The sun can be observed at Mount Wilson on at least nine-tenths of all the days in the year, and a daily record of the polarities of all spots with the 150-foot tower telescope is a part of the routine. A method has been devised for classifying sun spots on the basis of their magnetic properties, and more than a thousand spots have already been so classified. About 60 per cent of all sun spots are found to be binary groups, the single or multiple members of which are of opposite magnetic polarity. Unipolar spots are very seldom observed without some indication of the characteristics of bipolar groups. These are usually exhibited in the form of flocculi following the spot. The bipolar spot seems to be the dominant type, and the unipolar type a variant of it.
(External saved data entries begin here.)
At the MACE-MPA-0 (machine-learned potential) level, GaCuPdBa (R3m, no. 160) shows a shear modulus (Hill average) of 18.96 GPa, a Young's modulus (Hill average) of 49.74 GPa, an elastic constant C11 of 94.04 GPa, an elastic constant C12 of 45.25 GPa, an elastic constant C13 of 14.75 GPa and an elastic constant C33 of 71.69 GPa.
At the r²SCAN level, a C atom occupying a N lattice site (C(N)) (next to 4 Al) in ordered Sc₀.₄Al₀.₆N (Imm2, no. 44) (1 in 25) shows a net spin moment of the cell of 1 μB and a largest spin moment on one atom of 0.445 μB.
According to HSE06+D3(BJ), an As atom occupying a Se lattice site (As(Se)) (site 1 of 3) in ordered GaSe₀.₃₇₅S₀.₆₂₅ (P1, no. 1) (1 in 6) (remark: doubtful) has a substitution energy of 2.2 eV.
According to LDA, Mg4Co3RhSi2 (Amm2) (remark: doubtful: it includes the strain energy of another functional's geometry) has a formation energy of -0.4 eV per atom.
According to PET-OMat-S (machine-learned potential), L10 CuAu has a shear modulus (Hill average) of 28.83 GPa, a Young's modulus (Hill average) of 80.90 GPa, an elastic constant C11 of 162.2 GPa, an elastic constant C12 of 122.7 GPa, an elastic constant C13 of 133.6 GPa and an elastic constant C33 of 147.8 GPa. As measured, CuAu (fcc, Fm-3m) has a Young's modulus of 102.97 GPa (polycrystal).
At the HSE level, a Ga atom occupying a Ge lattice site (Ga(Ge)) in Cs₂GeF₂Cl₄ (I4/mmm, no. 139) (1 in 4) (remark: doubtful) shows a net spin moment of the cell of 1 μB.
At the SOGGA level, RhCr₂N (P6̄m2, no. 187) shows a density of states within about 0.4 eV of the Fermi level of 0.879 states/eV per atom.
At the PET-OMat-S (machine-learned potential) level, Al₂SrTe₄ (P4/nbm, no. 125) (remark: without LO-TO splitting) shows a highest zone-center phonon of 353 cm⁻¹.
According to r²SCAN, Ga substituting for Si (site 2 of 5) in Sn2Si5C6Ge (Cm) (10% Ga) has a lattice constant a of 11.15 Å, a lattice constant b of 3.232 Å, a lattice constant c of 10.12 Å, a mean distance from the doped site to its 3 nearest neighbours of 2.020 Å and a change in volume per atom of 1.183 %.
According to HSE, a neutral missing I atom (v(I)) (site 3 of 4) in cesium tetraiodomercurate(II) (P2₁, no. 4) (28-atom cell) has a calculated widest gap near the Fermi level of 2.278 eV and a calculated gap between filled and empty levels of 0.000 eV.
According to HSE, a (101̄0) slab of ZrPo (P6₃/mmc, no. 194) (9.8 Å film) (remark: doubtful: it includes the strain energy of another functional's geometry) has a surface energy of 0.6 J/m².
According to HSE, an Al atom occupying a Sn lattice site (Al(Sn)) (site 2 of 2) in Sn₃Sb₂Se₆ (P3̄1m, no. 162) (1 in 9) (remark: doubtful) has a density of states within about 0.4 eV of the Fermi level of 0.231 states/eV per atom.
At the GGA-PBEsol level, a (010) slab of orthorhombic zinc germanium nitride (Pna2₁, no. 33) (16.0 Å film) shows a surface energy of 1.8 J/m².
According to r²SCAN, a neutral missing Ti atom (v(Ti)) (site 3 of 3) in ordered Hf₀.₅Ti₂.₅N₂ (P1̄, no. 2) (30-atom cell, from the pure elements) has a formation energy of 3.2 eV.
At the SevenNet-0 (machine-learned potential) level, a neutral missing Ag atom (v(Ag)) in AuAgK₄P₂ (C2/m, no. 12) (32-atom cell, from the pure elements) shows a formation energy of 0.9 eV.
At the r2SCAN+rVV10 level, Ga₆Pd₅NiHf₆ (P6̄, no. 174) (middle pair) shows a density of states within about 0.4 eV of the Fermi level of 0.366 states/eV per atom and an interaction energy of the pair (negative for attraction) of -0.019 eV.
At the GGA-PBEsol level, a (100) slab of ordered ZnS₀.₂Se₀.₄Te₀.₄ (I4̄m2, no. 119) (4.1 Å film) shows an electron affinity of 3.4 eV.
According to HSE, a (001) slab of Co₆Mn₅Si (Immm, no. 71) (17.8 Å film) has a magnetic moment of 2.2 μB per atom.
At the DD-PBE0 level, PbFCl-type CaFCl (under +1.2% of biaxial strain in the (001) plane) shows a calculated widest gap near the Fermi level of 8.848 eV and a calculated gap between filled and empty levels of 8.848 eV.
At the r²SCAN level, a neutral missing Pd atom (v(Pd)) (site 3 of 5) in CuPd₁₄Mn (P4/mmm, no. 123) (32-atom cell, from the pure elements) shows a formation energy of 1.4 eV.
According to GGA-PBEsol, Si₆CSn₃Ge₂ (C2, no. 5) has a density of states within about 0.4 eV of the Fermi level of 0.117 states/eV per atom and an energy of mixing from Si6CGe5 and Si6CSn5 in the C2 structure of 50.48 meV/atom.
At the GGA-PBEsol level, a (010) slab of Al₃NiY (Pnma, no. 62) (6.0 Å film) shows a surface energy of 1.7 J/m².
According to r²SCAN, AuCs₂Br₇ (I4/mmm, no. 139) has a calculated smallest direct gap of 1.453 eV.
At the MS-B86bl level, the (100) surface of BaAgInP2 (C2/m) (12.9 Å film) shows an electron affinity of 2.9 eV.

Although devised for quite another purpose, that of photographing the hydrogen prominences on the limb of the sun, the spectroheliograph has contributed very effectively to many departments of solar research. The prominences are dull reddish cloudlets that were first seen during total eclipses of the sun. Probably Vassenius, a Swedish astronomer, during the total eclipse of 1733, made the earliest record of them, as pinkish clouds quite detached from the edge of the moon; and in that day, when it had not yet been proved that the moon was without atmosphere, he naturally thought they belonged to the moon, not the sun. Undoubtedly Ulloa, a Spanish admiral, also saw the prominences in observing the total eclipse of 1778; but they seem to have attracted little attention till 1842, when a very important total eclipse was central throughout Europe, and observed with great care by many of the eminent astronomers of all countries.
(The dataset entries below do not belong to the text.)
Computed values

fluorite-type PtAl2, Ge dopant on a Pt site (GePt), substituted fraction x = 1/16 / PBEsol (remark: doubtful) / substitution energy: 1.83 eV
MoCr2(10-10) slab (P63/mmc), film 12.4 angstroms in thickness / MACE-MPA-0 (machine-learned potential) / surface energy: 2.80 J/m²
Ta6CrGa (Pm-3) / HSE06 / calculated band gap: 0.00 eV
Mg2Zn5FeSe4Te4 (P3m1), distant dopant pair / r2SCAN / net spin moment of the cell: 8 μB / largest spin moment on one atom: 3.466 μB
IrSbP(001) slab (P21/c), film 11.5 angstroms in thickness / r2SCAN / work function: 4.79 eV
Sr2GeO4 (I4/mmm), neutral Ge interstitial, 35-atom cell / AK13 / calculated widest gap near the Fermi level: 1.995 eV / calculated gap between filled and empty levels: 1.995 eV
Ca6SeTe4S (C2/m) / r2SCAN / density: 3.985 g/cm³ / mean distance to the nearest neighbour: 3.025 Å / lattice constant a: 7.612 Å / lattice constant b: 13.20 Å / lattice constant c: 7.611 Å / β of the conventional cell: 110.0 °
UV2O6(11-20) slab (P-31m), film 4.9 angstroms in thickness / PBEsol+SOC / net moment: 0.02 μB per atom
Cu2ZnGeTe4 (I-4) / PBE0+SOC (remark: doubtful) / calculated widest gap near the Fermi level: 1.091 eV
SrMgGe(001) slab (Pnma), film 12.7 angstroms in thickness / r2SCAN / ionization potential: 2.27 eV
PrAsTe (Pnma) / PBEsol / largest spin moment on one atom: 1.992 μB
Ag2AsS3 (Imm2), (010) surface, 22.8 Å film / LDA / work function: 5.67 eV
Ir5Co (P-62m) / PBEsol (remark: not the ground state) / bulk modulus: 349 GPa
Ba3WO6(010) slab (C2/m), film 12.1 angstroms in thickness / PET-MAD-S 1.6 (machine-learned potential) / surface energy: 0.74 J/m²
Au2Al(010) slab (Cmc21), film 4.4 angstroms in thickness / HISS / work function: 4.60 eV
Hf3ZrCN2 (R3m), Cl dopant on a N site (ClN) (next to 6 Hf), substituted fraction x = 1/8 / PBEsol / substitution energy: 3.51 eV
MgCd2Cl6 (C2/m), freestanding sheet, 1 layer thick / HSEsol / ionization potential: 8.91 eV
rhombohedral HoOF(10-11) slab, film 6.4 angstroms in thickness / PBEsol / ionization potential: 5.83 eV
B2AsP (P-4m2), neutral B vacancy (VB), relative to the pure elements, supercell of 32 atoms / PBEsol / defect formation energy: 2.97 eV
Sc3In2Se6(010) slab (C2/m), film 17.3 angstroms in thickness / PBEsol / surface energy: 0.79 J/m²
MnRhCoSi (F-43m), (110) surface, 4.1 Å film / r2SCAN (remark: doubtful: it includes the strain energy of another functional's geometry) / surface energy: 1.97 J/m²
Co2Pd3Ni(11-20) slab (P3m1), film 5.3 angstroms in thickness / r2SCAN / work function: 4.74 eV
CrZrTaC3 (Imm2), N dopant on a C site (NC) (site 1 of 3), substituted fraction x = 1/15 / PBEsol / lattice constant a: 3.141 Å / lattice constant b: 4.449 Å / lattice constant c: 9.288 Å / mean distance from the doped site to its 6 nearest neighbours: 2.243 Å / change in volume per atom: 0.017 %
Cd5S3Se2 (Cm) / HSE06@PBE / calculated band gap: 1.63 eV
Rb2NaIrBr6(11-20) slab (P-3m1), film 11.0 angstroms in thickness / MS0 (remark: doubtful: it includes the strain energy of another functional's geometry) / surface energy: 0.14 J/m²
La2Pd4Pt2Ga (C2/m) / MACE-MPA-0 (machine-learned potential) / transverse speed of sound in a polycrystal: 1.774 km/s / elastic Debye temperature: 220.7 K
fluorite-type PtSn2(110) slab (Fm-3m), film 11.4 angstroms in thickness / r²SCAN+SOC / density of states within about 0.2 eV of the Fermi level: 0.402 states/eV per atom
Ca2AsH (Cmcm) / B3LYP+SOC / calculated widest gap near the Fermi level: 2.240 eV / calculated gap between filled and empty levels: 2.240 eV
Hf2W10Mo9C21 (P-62m), far pair / HSE06 (remark: doubtful: it includes the strain energy of another functional's geometry) / interaction energy of the pair (negative for attraction): -0.016 eV
FeCoNi(110) slab (P4/mmm), film 5.2 angstroms in thickness / optPBE-vdW / net moment: 1.76 μB per atom
delafossite AgInO2, Tl dopant on an In site (TlIn), substituted fraction x = 1/7 / rev-vdW-DF2 (remark: doubtful: it includes the strain energy of another functional's geometry) / substitution energy: 2.47 eV
Ga7N2P2As3 (P1), neutral N-on-P antisite defect (NP) (site 1 of 2), relative to the pure elements, supercell of 28 atoms / PBEsol / defect formation energy: 0.52 eV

So different did the prominences appear to different eyes, and so many were the theories as to what they were, that no general consensus of opinion was reached, and some thought them no part of either sun or moon, but a mere mirage or optical illusion. But at the return of this eclipse in 1860, photography was employed so as to demonstrate beyond a shadow of doubt the real existence and true solar character of the prominences. By the slow progress of the moon across the sun and the prominences on the edge, a unique series of photographs by De la Rue showed the moon's edge gradually cutting off the prominences piecemeal on one side of the sun, and equally gradually uncovering them on the opposite side.

The prominences, then, were known to be real phenomena of the sun, some of them disconnectedly floating in his atmosphere, as if clouds. Their forms did not vary rapidly, they were very abundant, and their light was so rich in rays of great photographic intensity that many were caught on the plate which the eye failed to see; they appeared at every part of the sun's limb and their height above it indicated that they must be many thousand miles in actual dimension. What they were, however, remained an entire mystery, and no one even thought it possible to find out what their chemical constitution might be or to measure the speed with which they moved.